Zoning politics are complicated, but I think it's fair to say that people are more likely to support construction of new housing units when they will personally benefit. Of course the main beneficiaries of housing construction are (A) people who don't live in the city yet but would like to move here (but who definitely don't vote here yet), and (B) renters who live in the city and would like rents to fall. Obviously people who don't vote in the city aren't going to exert very much electoral power, but market renters are a natural constituency for more building. Expanding rent control shrinks this constituency and makes it less likely for pro-building policies to be enacted. This, in turn, exacerbates the housing shortage.

Finally, fairness is obviously debatable, but rent control has a few features that are particularly obnoxious. It amounts to a tax imposed on some landlords and not others, rather than a broad-based, equitable tax. Property taxes in New York are shockingly low for some kinds of housing (mostly single-family houses, I believe), and it would be possible to raise taxes and use the revenues for housing vouchers targeted at low-income people. Instead we picked random landlords and stripped them of most/all of the value of their property and bestowed it on random renters (not necessarily low-income). Those incumbent renters are now paying vastly less rent than poorer people who happened to move to the city more recently.

So this is my basic framework for thinking about rent control. Rent control reduces the supply of housing, increases effective demand, reduces support for upzoning, and is much less fair than a broad-based policy that benefits people proportionately to their current circumstances. But all of this has been fairly broad-brush, and I hope to drill down on a few variants of rent control in future posts.

1 Comments:

Blogger Zed said...

The fairness point is the least compelling, as one should really be comparing rent control to the status quo rather than to some hypothetical alternative plan for which there is no constituency/language. (I deeply resent the people who opposed cap and trade on the grounds that a carbon tax would be better.) The efficiency point is not wrong per se but only applies when the discrepancy between stabilized and market rents gets really large. Some rent control will have this feature but really it is a case for better designed rent control policies, e.g., allowing reasonable (but capped) increments, and not having full vacancy decontrol (which does indeed create strong perverse incentives).

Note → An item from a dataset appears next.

Simulation summary

1. Y4CaCdSe8 (F-43m): LDA (remark: doubtful: it includes the strain energy of another functional's geometry) excess enthalpy over a mechanical mixture of Fd-3m Y2CaSe4 and Fd-3m Y2CdSe4 2.914 meV atom⁻¹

The key thing is the effect on supply. I agree with the concern that developers will start building condos instead of rentals (I think there is some evidence for this from Toronto). I also agree that worried middle-class renters are a major YIMBY constituency and might not be if their rent were stabilized. But (1) that sort of middle-class person is also mobile, and probably has friends who are moving to NYC or might realistically move to a different city, so likely will remain somewhat YIMBY regardless, (2) it isn't as if the YIMBY constituency has meaningful political power in NYC anyway, so maybe the marginal effect is negligible, (3) luxury developers are figuring out how to game rent controls by listing exorbitant rents and adding sweeteners until they are affordable, so maybe the controls are not that binding a constraint, (4) relatively few renters in NYC are actually close to indifferent between renting and buying, the market can only take so many condos. So maybe this isn't so bad after all.

On balance I am ambivalent about the law, since it is clearly a first-order improvement for a large number of tenants, but there are obvious downstream concerns that might be serious.